How can I setup Pagination in Excel Power Query?


I am importing financial data using JSON from the web into excel, but as the source uses pagination (giving 50 results per page I need to implement pagination in order to import all the results.

The data source is JSON:

    https://localbitcoins.com//sell-bitcoins-online/VES/.json?page=1 
    or https://localbitcoins.com//sell-bitcoins-online/VES/.json?page=2

?page=1, ?page=2, ?page=3

I use the following code to implement pagination, but receive an error:

= (page as number) as table =>
let
    Source = Json.Document(Web.Contents("https://localbitcoins.com//sell-bitcoins-online/VES/.json?page="  & Number.ToText(page) )),
    Data1 = Source{1}[Data],
    RemoveBottom = Table.RemoveLastN(Data1,3)
in
    RemoveBottom

When I envoke a parameter (1 for page 1) to test it I get the following error and I can't seem to find out why?

An error occurred in the ‘GetData’ query. Expression.
Error: We cannot convert a value of type Record to type List.
Details:
    Value=Record
    Type=Type

For the record, I try to include page handling using ListGenerate:

= List.Generate( ()=>
[Result= try GetData(1) otherwise null, page = 1],
        each [Result] <> null,
        each [Result = try GetData([page]+1) otherwise null, Page = [Page]+1],
        each [Result])

What is the default way to implement pagination using Power Query in MS Excel?


Solution

  • I realise you asked this nearly a month ago and may have since found an answer, but will respond anyway in case it helps someone else.

    This line Data1 = Source{1}[Data] doesn't make sense to me, since I think Source will be a record and you can't use {1} positional lookup syntax with records.

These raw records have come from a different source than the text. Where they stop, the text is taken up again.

1. CoNi3Si2 in Pmc21: SevenNet-0 (machine-learned potential) (remark: without LO-TO splitting) highest phonon wavenumber at q = 0 (without LO–TO splitting) 376 cm⁻¹
2. orthorhombic HfSiW<sub>2</sub>O<sub>10</sub> in Pmm2: PET-OMat-S (machine-learned potential) (remark: without LO-TO splitting) highest phonon wavenumber at q = 0 (without LO–TO splitting) 962 cm⁻¹
3. tetragonal LaLuAl<sub>2</sub>O<sub>6</sub> in I-42m: SevenNet-l3i5 (machine-learned potential) (remark: without LO-TO splitting) highest phonon wavenumber at q = 0 (without LO–TO splitting) 726 cm⁻¹
4. InGaSe<sub>2</sub>, 2D sheet: PBE+D3(BJ) (remark: without LO-TO splitting) highest phonon wavenumber at q = 0 (without LO–TO splitting) 273 cm⁻¹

Computed values

## HfSe2, sheet
PET-MAD-S 1.6 (machine-learned potential) results
in-plane ⟨Y_2D⟩: 62.33 N/m

## CrMoSi2 (space group No. 4)
PET-OMat-S (machine-learned potential) results
remark: without LO-TO splitting
highest Γ-point phonon frequency: 443 cm^-1

## xenotime YPO4, F_O, 1-in-24 replacement
r2SCAN results
net spin magnetic moment per cell: 1 Bohr magnetons
maximum site-projected spin moment: 0.124 Bohr magnetons

## Mg3CdSe2Te2 (space group No. 35)
PBE results
transverse acoustic velocity v_T in polycrystalline form: 1.881 km/s
elastic-constant Debye temperature T_D: 200.0 K

## CrAsBr (space group P3m1), Se substituting for Br, 1 in 9
rev-vdW-DF2 results
DOS near E_F (about ±0.4 eV): 0.566 states/eV per atom
spin polarization near the Fermi level: 59.29 %
net spin magnetic moment per cell: 17.38 Bohr magnetons
maximum site-projected spin moment: 2.560 Bohr magnetons

## WTeS (space group No. 12)
HSE06@PBE results
calculated smallest valence-to-conduction band gap at the same k-point: 1.531 eV

## VNbTa2N4 (space group No. 8), v_Ta× (site 1 of 2), supercell of 24 atoms
LDA results
DOS near E_F (about ±0.4 eV): 0.307 states/eV per atom
spin polarization near the Fermi level: 13.82 %
net spin magnetic moment per cell: 0.968 Bohr magnetons
maximum site-projected spin moment: 0.684 Bohr magnetons

## ordered Ta0.5Nb0.5C (space group No. 187), (11-20) face, film thickness 7.3 Å
RPBE results
calculated E_g: 0.00 eV

## IrMn3 (space group No. 194), (0001) face, film thickness 6.0 Å
PBEsol results
remark: doubtful
DOS near E_F (about ±0.2 eV): 1.685 states/eV per atom

## ordered Mg0.25Zn0.75O (space group No. 8), Cu_Mg (site 2 of 2), 1-in-4 replacement
HSE06+D4 results
remark: doubtful
calculated maximum bandgap in the neighbourhood of the Fermi energy: 2.637 eV
experiment: Mg0.25Zn0.75O (alloy, wurtzite, P63mc): band gap 3.8 eV (film, 300 K, optical absorption)

## BaCl2 (space group No. 189), (10-10) face, film thickness 6.9 Å
HSE06@PBE results
calculated smallest valence-to-conduction band gap at the same k-point: 6.680 eV

## Mo2WTaSi8 (space group No. 35), (010) face, film thickness 7.9 Å
PBE results
work function φ: 4.37 eV

## ordered SrSe0.5S0.5 (space group No. 123)
r²SCAN+D3(BJ) results
volume per atom: 28.8 A^3/atom

## AlSc2Y2N5 (space group No. 166), V_Sc×, supercell of 30 atoms
PBEsol results
remark: doubtful: the moment doesn't fit the electron count, so bands are partly filled on this k-mesh
net spin magnetic moment per cell: 1.933 Bohr magnetons
maximum site-projected spin moment: 0.216 Bohr magnetons

## ordered Mg0.75Zn0.25O (space group No. 123)
r²SCAN+D4 results
volume per atom: 9.3 A^3/atom

## Ta2O5, (010) thin film, thickness ~13 Å, Se replacing the outermost O atoms
HSE03 results
remark: doubtful: this k-mesh is coarse for a metal
work function φ: 4.36 eV

## Pb3SnSe4 (space group No. 221)
AM05 results
mixing energy relative to PbSe and SnSe in the Fm-3m structure: 5.605 meV per atom

## WSeTe (space group No. 164)
HSE06@PBE results
calculated E_g: 0.95 eV

## Ni2Pt2MoTi (space group No. 8), (010) face, film thickness 6.8 Å
LDA results
work function φ: 4.43 eV

## TiHf2S6 (space group No. 12), 2D sheet, 2 layers thick
PBE+D3(BJ) results
valence band maximum below the vacuum level: 6.13 eV

## NbTaMgO6 (space group No. 113), Mo_Nb, 1-in-4 replacement
r2SCAN results
a: 4.709 Å
c-axis lattice parameter: 9.213 Å
doped-site bond distance d_avg, averaged over the 6 nearest neighbours: 1.976 Å
relative change in volume per atom: -0.471 %

## NbTaLi2O6 (space group No. 146)
GW (G₀W₀@PBEsol) results
calculated E_g: 5.14 eV

## Al3Ti4Si4Ge (space group No. 5)
PBE results
DOS near E_F (about ±0.4 eV): 0.656 states/eV per atom
mixing energy relative to TiSiGe and TiAlSi in the Fdd2 structure: -13.15 meV per atom

## HfZr3O8 (space group P1)
PBEsol results
mean interatomic distance between zirconium and its 7 nearest neighbouring atoms: 2.152 Å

{"formula": "TaVGe2", "sg": "Cmmm", "xc": "DFT-r2SCAN", "volumetric mass density [g/cc]": 10.25, "decomposition energy (negative if stable) [meV/atom]": 91, "cohesion energy [eV atom⁻¹]": 5.36, "N(EF) [per eV per atom]": 0.44}
{"formula": "Mg4VO5", "sg": "I4/m", "xc": "DFT-HSE06", "calculated band gap [eV]": 3.25}
{"formula": "SrLa5Ni2N6", "sg": "P4/nmm", "xc": "DFT-r2SCAN", "calculated band gap [eV]": 0.00}
{"formula": "Mg4NiO5", "sg": "I4/m", "xc": "DFT-HSE06", "HSE06 bulk modulus [GPa]": 175, "shear modulus calculated with the HSE06 hybrid functional [GPa]": 128, "elastic modulus E at the HSE06 level [GPa]": 309}
{"formula": "KCo2S2", "sg": "I4/mmm", "case": "(001) face", "xc": "DFT-r2SCAN", "E_vac − EF [eV]": 1.14}
{"formula": "Mn2Sc2S5", "sg": "P2/c", "xc": "r²SCAN+rVV10", "calculated lowest direct bandgap [eV]": 1.23}
{"formula": "Th3IrH4O4", "sg": "Amm2", "case": "(100) surface", "xc": "DFT-r2SCAN", "E_vac − EF [eV]": 4.06}
{"formula": "BiNbO4", "sg": "P21", "xc": "DFT-r2SCAN", "cell volume per atom [Å3/atom]": 17.5, "experimental value": "BiNbO4 (P-1): volume 13.55 Å³/atom (diffraction)"}
{"formula": "NiTh4N4", "sg": "P4/nmm", "case": "(112) face, no spin", "xc": "DFT-r2SCAN", "E_vac − EF [eV]": 2.28}
{"formula": "Ca2NF", "sg": "R-3m", "case": "(0001) face", "xc": "DFT-r2SCAN", "IP [eV]": 3.55}
{"formula": "Be4NiO5", "sg": "Pmn21", "xc": "DFT-r2SCAN", "cell volume per atom [Å3/atom]": 7.4}
{"formula": "Y2Rh2IrAuHg2", "sg": "Pmmm", "xc": "r²SCAN+rVV10", "cell volume per atom [Å3/atom]": 18.1}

DFT results

ZnAlSbTe(11-20) slab (space group No. 160), ZnAlSbTe termination above ZnAlSbTe, from the bulk band edges by HSE06 => valence band maximum below the vacuum level 5.34 eV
Computed values

gamma-silicon nitride
functional: non-SCC DFTB (tight binding)
total-energy difference E − E_I$\bar{4}$3d: 708.5 meV/atom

Simulation summary

[r²SCANh] GeN4Sn2 (space group P21/m, #11): computed direct band gap = 1.694 eV
[HSE06+D3(BJ)-ATM] O3Y2 (space group Pbcn, #60), in the In2O3 lattice: computed direct band gap = 6.174 eV; vs measured: unstrained O3Y2 (Ia-3): band gap 5.6 eV (approximate value)
[DFT-PBEsol] K2PdCl4 (space group P4/mmm), -0.75% biaxial strain in the (001) plane: computed direct band gap = 1.542 eV; vs measured: unstrained K2PdCl4 (P4/mmm): optical gap 1.83 eV (single crystal, 8 K, optical absorption)
[GW (G0W0@PBE)] LuO3Y (space group P3m1, #156), biaxially strained by -1% in the (0001) plane (remark: doubtful: the result may have an error that comes from the set-up or the analysis): computed direct band gap = 4.349 eV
V-Ru compound V8Ru (I4/mmm), (101) facet, t_film = 5.6 Å | r2SCAN | surface energy 3.07 J/m²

We ran r²SCAN on TaSiC2 (space group P6_3mc, hexagonal) (remark: doubtful: it includes the strain energy of another functional's geometry) and found that its ΔE_f is -0.01 eV/atom.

Simulation summary

a-InGaZnO4 at a low density of 4.75 g/cm³, O atom (bonded to 2 In and 1 Ga; to 2 In and 2 Ga without the defect; 2.81 Å from the defect) at an O vacancy (charge +2; the missing O was bonded to 1 In, 1 Ga and 1 Zn; nearest metals In at 2.4 Å, Zn at 2.5 Å, Ga at 3.0 Å, Ga at 3.4 Å and Zn at 3.8 Å); LAK on r2SCAN geometries (remark: such values missed their lab check; a learned potential made the glass; includes a lasting rearrangement of the glass); ¹⁷O quadrupolar coupling constant C_Q: 4.17 MHz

    The code below returns 7 pages for me. You may want to check if it's getting all the pages you need/expect.

    let
        getPageOfData = (pageNumber as number) =>
            let
                options = [
                    Query = [page = Number.ToText(pageNumber)]
                ],
                url = "https://localbitcoins.com/sell-bitcoins-online/VES/.json",
                response = Web.Contents(url, options),
                deserialised = Json.Document(response)
            in deserialised,
        responses = List.Generate(
            () => [page = 1, response = getPageOfData(page), lastPage = null],
            each [lastPage] = null or [page] <= [lastPage],
            each [
                page = [page] + 1,
                response = getPageOfData(page),
                lastPage = if [lastPage] = null then if Record.HasFields(response[pagination], "next") then null else page else [lastPage]
            ],
            each [response]
        )
    in
        responses
    

    In List.Generate, my selector only picks the [response] field to keep things simple. You could drill deeper into the data either within selector itself (e.g. each [response][data][ad_list]) or create a new step/expression and use List.Transform to do so.

    After a certain amount of drilling down and transforming, you might see some data like:

    Output

    but that depends on what you need the data to look like (and which columns you're interested in).


    By the way, I used getPageOfData in the query above, but this particular API was including the URL for the next page in its responses. So pages 2 and thereafter could have just requested the URL in the response (rather than calling getPageOfData).